Unapologetically Happy
When was the last time you were completely and totally unapologetically happy?
For me it happens in the early mornings as I am walking out to see the herd of horses. The fog is slowly lifting and sunlight is filtering through, bringing us all into the bright sunny day ahead.
For me, the more deeply I feel I know and understand the horses, the better I can find my place among them and the richer that happiness feels.
A couple of weeks ago I set myself a weekly challenge to spend eight hours in a single day with one horse. I started “The Eight Hour Challenge” with Cleo who I know well. Then the second week I continued, “Playing with the Foundations of FBT”. I did this with a horse that belongs to a friend of mine; this horse Lily has deeply fascinated me for a long time.
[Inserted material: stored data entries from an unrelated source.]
First-principles data

HSE06 ΔSCF on r²SCAN+rVV10 geometries run on β-Si3N4(0001) with 6.0 NH2 and 6.0 NH per nm², N atom (in AlCl2H5HfN3; bonded to 2 H and Hf) of the adsorbed product of the step Hf-N-H* + AlCl3 → Hf-N-AlCl2* + HCl (earlier: HfCl4 binds at N-H and loses Cl as HCl, then NH3 replaces the grafted group's Cl with NH2, releasing HCl (three times)), coverage 0.67 per nm² (remark: its lab check passed, but had no case like this; the product may have lower forms) finished: N 1s BE (vs. E_vac of the adsorbate-free surface, one-point calibration to experiment) = 400.75 eV, N 1s relative binding energy (substrate line set to zero) = 0.32 eV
formula; symmetry; theory; theoretical band gap [eV]
YGa3; Pm-3m; HSE06; 0.00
Calculated properties

Crystal; System; Functional; Remark; Result
amorphous InGaZnO4; "Zn atom (bonded to 4 O; 3.36 Å from the defect) at an O vacancy holding two H (charge 0; as two H on metals; the missing O was bonded to 1 In and 2 Ga; nearest metals Ga at 2.0 Å, Ga at 2.0 Å, In at 2.4 Å, Zn at 2.9 Å and Zn at 3.0 Å)"; r2SCAN; "not checked against measurements; a learned potential made the glass; with the core hole its sign may differ"; "initial-state Zn 1s binding-energy shift (relative to its element's mean in the defect-free film) 0.14 eV; initial-state Zn 1s binding-energy shift (relative to the same atom without the defect) -0.23 eV"
amorphous SiO2 with 4.1 OH/nm²; "MoCl5 adsorbed on a full inhibitor layer of dichlorodimethylsilane (bound by SiMe2Cl2 + H* → SiC2H6Cl* + HCl; 2.8 per nm²), lateral cell area: 1.45 nm²"; optB88-vdW//r2SCAN+rVV10; "not checked against measurements; one patch of a glass that a learned potential made; the slab has a lower form"; molecular adsorption energy (negative if bound) -0.69 eV
amorphous HfO2 with 6.7 OH/nm²; "reaction [C4H9O3P]H* + Hf(NEtMe)4 → [C4H9O3P]Hf(NEtMe)3* + HNEtMe (Hf(NEtMe)4 = tetrakis(ethylmethylamido)hafnium) at a full inhibitor layer of butylphosphonic acid (bound by BuPO3H2 + OH* → PC4H10O3* + H2O; 3.3 per nm²), less one molecule per cell,, lateral cell area: 1.19 nm²"; r2SCAN+rVV10; "not checked against measurements; an unconfirmed saddle; one patch of a glass that a learned potential made"; "transition-state energy (relative to the separated reactants) -0.71 eV; activation barrier (from the adsorbed state) 0.61 eV"
NHNH adsorbed on the Ru (0001) facet; -; rev-vdW-DF2; -; "shortest bond from adsorbate N to surface Ru 2.06 Å; N-H bond length within the adsorbate 1.03 Å; N-N bond length within the adsorbate 1.39 Å"
C2H4 adsorbed on the Ni (111) facet; -; detailed balance with unit sticking on optB88-vdW//rev-vdW-DF2; the same calculation in rev-vdW-DF2 missed its lab check on binding energies; "log10 of the desorption rate constant in s⁻¹ (200 °C) 5.9; log10 of the desorption rate constant in s⁻¹ (300 °C) 7.8; log10 of the desorption rate constant in s⁻¹ (400 °C) 9.0"
dimerized Si(100) (2×1) with a monolayer of H, one on each dimer atom; "C atom (in C5H6F3O2; bonded to H and 2 C) of reacted trifluoroacetylacetone (enol) (turned into C5H6F3O2 (with H from the slab, on Si)), adsorption density 0.85 nm⁻²"; r2SCAN ΔSCF on r2SCAN+rVV10 geometries; "not checked against measurements; other products may be lower"; "core-level C 1s binding-energy shift (relative to C bonded to H and 2 C in gaseous Htfac) -2.04 eV; initial-state part of the C 1s shift (relative to C bonded to H and 2 C in gaseous Htfac) -0.74 eV; final-state (screening) part of the C 1s shift (relative to C bonded to H and 2 C in gaseous Htfac) -1.30 eV"
MoO2Cl2 adsorbed on the Mo (110) facet; -; r2SCAN+rVV10//rev-vdW-DF2; the same calculation in rev-vdW-DF2 missed its lab check on binding energies; "harmonic free energy of adsorption at 10 Pa (200 °C) -4.16 eV; harmonic free energy of adsorption at 10 Pa (300 °C) -3.88 eV; harmonic free energy of adsorption at 10 Pa (400 °C) -3.60 eV"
First-principles data

orthorhombic MgGa₂SiN₄ (No. 25)
functional: PBEsol
shear modulus (Hill average): 97.10 GPa
Young's modulus (Hill average): 246.0 GPa
Poisson's ratio (Hill average): 0.267
longitudinal speed of sound in a polycrystal: 8.106 km/s
transverse speed of sound in a polycrystal: 4.572 km/s

orthorhombic Ga₃AlO₆ (No. 36)
functional: rSCAN
remark: doubtful: it includes the strain energy of another functional's geometry
formation energy: -2.3 eV/atom

tetragonal TaNbCo₂Al₄ (No. 115)
functional: r²SCAN
formation energy: -0.2 eV/atom

Li7Cu (Cmmm), on the lattice of Ag7Cu
functional: HSE06
density of states within about 0.2 eV of the Fermi level: 0.364 states/eV per atom

trigonal BaSnV₂O₈ (No. 164)
functional: HSE12
theoretical smallest direct gap: 5.414 eV

cubic PtRh₃Al₄ (No. 229)
functional: r²SCAN
volume: 14 Å³/atom

OII-HfO₂, uniaxial [010] strain of +2%
functional: BEEF-vdW
median energy of the optical transitions: 8.494 eV
energy relative to the unstrained cell: 2.857 meV/atom
uniaxial stress, positive in tension: 4.742 GPa

Sn2HfGeO6 (R3)
functional: rev-vdW-DF2
formation energy: -2.2 eV/atom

Calculated properties

| crystal | space group | case | theory | result |
|---|---|---|---|---|
| Cs₂ZrPAs | Immm | (100)-oriented surface, film thickness 7.8 Å | GGA-PBE | average nearest-neighbour interatomic distance 2.944 angstrom; geometric slab thickness excluding atomic radii 6.073 angstrom; closest atom–atom distance 2.433 angstrom |
| Bi₄O₄TeSe | Cmmm | - | r²SCAN | hole conductivity effective mass (directional harmonic mean) 0.431 mₑ; mixing enthalpy with respect to I4/mmm Bi₂O₂Se and I4/mmm Bi₂O₂Te 7.941 meV/atom |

Calculated properties

r²SCAN run on wurtzite InP (P63mc), -2.4% biaxial strain in the (11-20) plane finished: volume = 25.0 Å³ per atom [measured: unstrained InP (F-43m): volume = 25.27 Å³/atom (diffraction)]
r²SCAN run on kesterite-type Cu2ZnSnS4, uniaxially strained by +1% along [001] finished: volume = 19.9 Å³ per atom [measured: unstrained Cu2ZnSnS4 (I-4): volume = 20.02 Å³/atom (293 K, diffraction)]
HSE06 run on Na2AgAuS2 (P-6m2) finished: formation energy = -0.62 eV per atom
r²SCAN+SOC run on MgPd2Zn3 (P6/mmm, No. 191) finished: volume = 16.0 Å³ per atom
PET-MAD-S 1.6 (machine-learned potential) run on LiZrIrGe (F-43m) finished: bulk modulus = 148 GPa
PBEsol run on Ga4AlP3As2 (R3m), +3% biaxial strain in the (10-10) plane, other dimensions held finished: calculated band gap = 0.69 eV
WC run on Ba3SSe2 (P-3m1, No. 164) finished: calculated band gap = 1.80 eV
PET-OMat-S (machine-learned potential) run on CaAu2Sn2 (I4/mmm) finished: lowest optical phonon at the zone centre (negative if imaginary) = -43.31 cm⁻¹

DFT results

Task: estimate the HSE06 result for the PtIn5 (100) surface (space group I4/mcm) (7.0 Å film).
Answer: workfunction 4.03 eV

Q: What does HSE06 give for the (0001) surface of Fe2Ga3 (space group P-3m1) (4.9 Å film)?
A: The workfunction is 4.55 eV.

Q: What does HSE06 give for the V5Mo4 (110) surface (space group I4/mmm) (6.4 Å film)?
A: The workfunction is 4.84 eV.

Q: What does PBEsol give for a thin film exposing the (010) face of Fe2CoPt3 (about 11 Å thick ({110} on the underlying tetragonal axes))?
A: The workfunction is 5.06 eV.

Q: What does r²SCAN give for the Zr2Ga (10-10) surface (space group P6_3/mmc) (16.7 Å film)?
A: The workfunction is 3.69 eV.

Task: estimate the LDA result for the La2CoSi (11-20) surface (space group R3m) (4.0 Å film).
Answer: workfunction 3.29 eV

Task: estimate the HSE06 result for the (110) surface of Mn2FeGa (space group Fm-3m) (8.2 Å film) (remark: doubtful).
Answer: workfunction 4.33 eV

Task: estimate the PBEsol result for the Ti5GaSb2 (101) surface (space group I4/mcm) (11.5 Å film).
Answer: workfunction 3.86 eV

Task: estimate the SOGGA result for the Ti6MoCu (100) surface (space group I4/mmm) (8.6 Å film).
Answer: workfunction 3.97 eV

Task: estimate the PBEsol result for the (010) surface of Ta6W5Mo (space group Immm) (20.4 Å film).
Answer: workfunction 4.84 eV

Task: estimate the PBEsol result for the (110) surface of TiFe2Al (space group Fm-3m) (8.1 Å film).
Answer: workfunction 4.66 eV

Q: What does LDA give for a thin film exposing the (100) face of CaRuCuSi2 (about 8 Å thick, with Mg for the outermost Ca)?
A: The workfunction is 4.65 eV.

Task: estimate the HSE06 result for a thin film exposing the (001) face of Pd2Ni (about 12 Å thick ({110} on the underlying cubic axes), with Cu for the outermost Pd).
Answer: workfunction 4.33 eV

Task: estimate the MGGAC result for the (001) surface of ScSnTe (space group P4/nmm) (8.8 Å film).
Answer: workfunction 5.67 eV

Q: What does HSE06 give for the (100) surface of CaRhGa3 (space group I4mm) (6.3 Å film)?
A: The workfunction is 3.83 eV.

Q: What does r²SCAN give for the (010) surface of HfPt3Pd4 (space group Immm) (9.9 Å film)?
A: The workfunction is 4.87 eV.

Calculated properties

intermetallic SrAg3Ga9 (space group #2), neutral gallium vacancy (VGa) (site 5 of 5), 26-atom cell / r2SCAN / average displacement of first-nearest-neighbor atoms away from the defect site -0.077 angstrom / greatest distance moved by any host atom 0.350 angstrom
CrMo5Ge2 (space group P-4m2) / OFR2 / density of states N(E) averaged over approximately EF ± 0.4 eV 0.575 states/eV per atom
cadmium mercury zinc sulfide (Cd2Hg2ZnS5) (space group #8) / HSE06 / V/N 24.4 Å^3/atom
Rb2TiCl4Br2 (space group I4/mmm), S substituting for Cl, 1 in 16 / r2SCAN / net spin magnetisation per cell 1 Bohr magnetons / maximum spin magnetic moment on a single atom 0.553 Bohr magnetons
Zn5SSe3Te (space group R3m), Cl substituting for S, 1 in 4 / r2SCAN / calculated widest band gap in the vicinity of the Fermi level 0.847 eV / calculated E_gap (HOMO-LUMO) 0.000 eV
intermetallic Mn3Co (space group #139) / LDA / density of states N(E) averaged over approximately EF ± 0.4 eV 1.472 states/eV per atom / maximum spin magnetic moment on a single atom 0.000 Bohr magnetons
KInGe2O6 (space group C2/c), (001) surface, 5.4 Å film / HSE06 / valence band maximum below the vacuum level 6.81 eV
Mg2GaAl2 (space group P2/m), (001) surface, 20.7 Å film / HSE06 (remark: doubtful: it includes the strain energy of another functional's geometry) / surface energy σ 0.91 J/m2
cadmium mercury sulfide (CdHg2S3) (space group #9), (010) surface plane, 12.4 Å film / PBEsol / E_vac − E_CBM 4.93 eV
mercury magnesium cadmium telluride (HgMg2CdTe4) (space group #8) / PET-OMat-S (machine-learned potential) / excess enthalpy over a mechanical mixture of R3m HgCd3Te4 and R3m HgMg3Te4 0.539 meV per atom
PdPS (space group #198), neutral palladium antisite on the sulfur site (PdS), 24-atom cell, from the pure elements / PBEsol / E_form 1.51 eV
Ag3SbF12 (space group P-1), neutral F vacancy (site 2 of 6), 32-atom cell / LDA (remark: doubtful) / net spin magnetisation per cell 0.287 Bohr magnetons / maximum spin magnetic moment on a single atom 0.064 Bohr magnetons
manganese osmium silicide (Mn4OsSi) (space group #10) / PBEsol (remark: doubtful: it relaxed to a cell whose proportions differ from the given one's by over 8%) / V/N 11.5 Å^3/atom
α-GeS, isolated sheet, 2 layers / r²SCAN+rVV10 / cleavage energy Ecl 0.49 J/m2
strontium copper oxide (SrCu2O2) (space group #141), strontium-site rubidium (RbSr), 1 in 6 / PBEsol / net spin magnetisation per cell 1 Bohr magnetons / maximum spin magnetic moment on a single atom 0.102 Bohr magnetons
scandium niobium silicide (ScNbSi) (space group #139), (100) surface plane, 7.7 Å film / HISS / WF 3.58 eV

This week it was time for me to return back to my roots and the horse that started it all: Myrnah.
Here is the funny thing about me, I feel like I need to earn my happiness, and work at increasing it perpetually. I fully believe everything in life waxes and wanes in natural cycles and we get more of what we pay attention to.
If I want more happiness in my life, I need to pay attention to the things that foster happiness.
Connection with Myrnah was my focus for eight hours on this beautiful day in August, however I wasn’t going to do it the easy way, I was in deep for learning!
When Myrnah and I are close together or touching our connection feels effortless and her focus changes are so fluid and easy as she does whatever it is we are doing together.
When I am farther away Myrnah seems to ignore me completely and while it doesn’t feel like she is overtly pushing to get closer to me, or trying to get away from me, I often find myself somewhere completely different than I had intended to be and I was never quite sure how that happened. On this day I was determined to practice this thing I wasn’t good at!
I would stand in flow with Myrnah about twenty feet away, watching her with my peripheral vision to see any changes of focus that would signal me to move slightly to my new place of harmony with her. When she walked I would do my best to walk with her holding my relationship in space with her… yet somehow I found myself on her right shoulder about six feet away over and over again. It was funnier than anything to see how deftly Myrnah put me where she liked me.
I persevered and kept using my supportive leadership and walking to find my distance flow again. After a particularly good stretch of harmony, I would relent and drift in closer to that six foot distance or touching that Myrnah and I love so much. Then when I could I would drift back out to the challenging distance again. I walked and walked and walked all day struggling to establish distance, and while Myrnah didn’t seem to object, she certainly didn’t make it easy for me to do.
As I watched throughout the day (one hour in the early morning, and then seven more hours in the afternoon and evening) I saw how much more social Myrnah is than most horses. She drifts around the herd in continuous close partnership with one horse partner after the next and she LOVES her friends. The interesting thing is she particularly loves a friend who will push her a little. When a horse would approach with pinned ears and a nod of their nose, Myrnah would pin her ears too and grumpily move her feet to accommodate their push… and then the two of them would settle, staying in perfect flow with feet matching stride for stride, step for step for ages. It was like the push was the glue that stuck them together, and that togetherness brought Myrnah so much peace and contentment.
Now, I had taken the task on of being her partner passively and supportively with as much distance as possible, and since there was no push between us it also felt like there was no glue. I didn’t feel unwelcome, but I felt completely unnecessary to Myrnah in this endurance day of partnership.
I persevered, because I really felt like there was something important for me to learn from this.
I watched and mirrored, and found new places of harmony on the thinking moments I saw in Myrnah. When she did not let me hold my chosen place of harmony I walked and walked and walked until I saw a thinking moment that might yield better success for us feeling the flow together.
By the end of the day I felt more connected to Myrnah than I have in a long time.
It was perhaps one of the most challenging eight hours I have ever spent with a horse. I could see how perpetually happy Myrnah was all day with all her various friends, and I only seemed to make the friend list if I was close enough to touch her. I wanted more connection with her than that; I wanted to mean more to her than everyone else seemed to! I had to laugh at myself as I realized I was in that trap of wanting what I wanted when I wanted it! That wild streak in me needed to be tamed and I needed to show up and pay attention to building what I wanted, one small success at a time.
When I walked out into the early morning fog to see her the next morning that unapologetic happiness for us seemed deeper and cleaner than ever before and I think it wasn’t only me, it seemed deeper for her too.
I am eternally grateful for everything Myrnah has taught me, and continues to teach me. Connection with her is my unapologetic happiness.
What is your source of unapologetic happiness? What would you do to foster it and let it grow?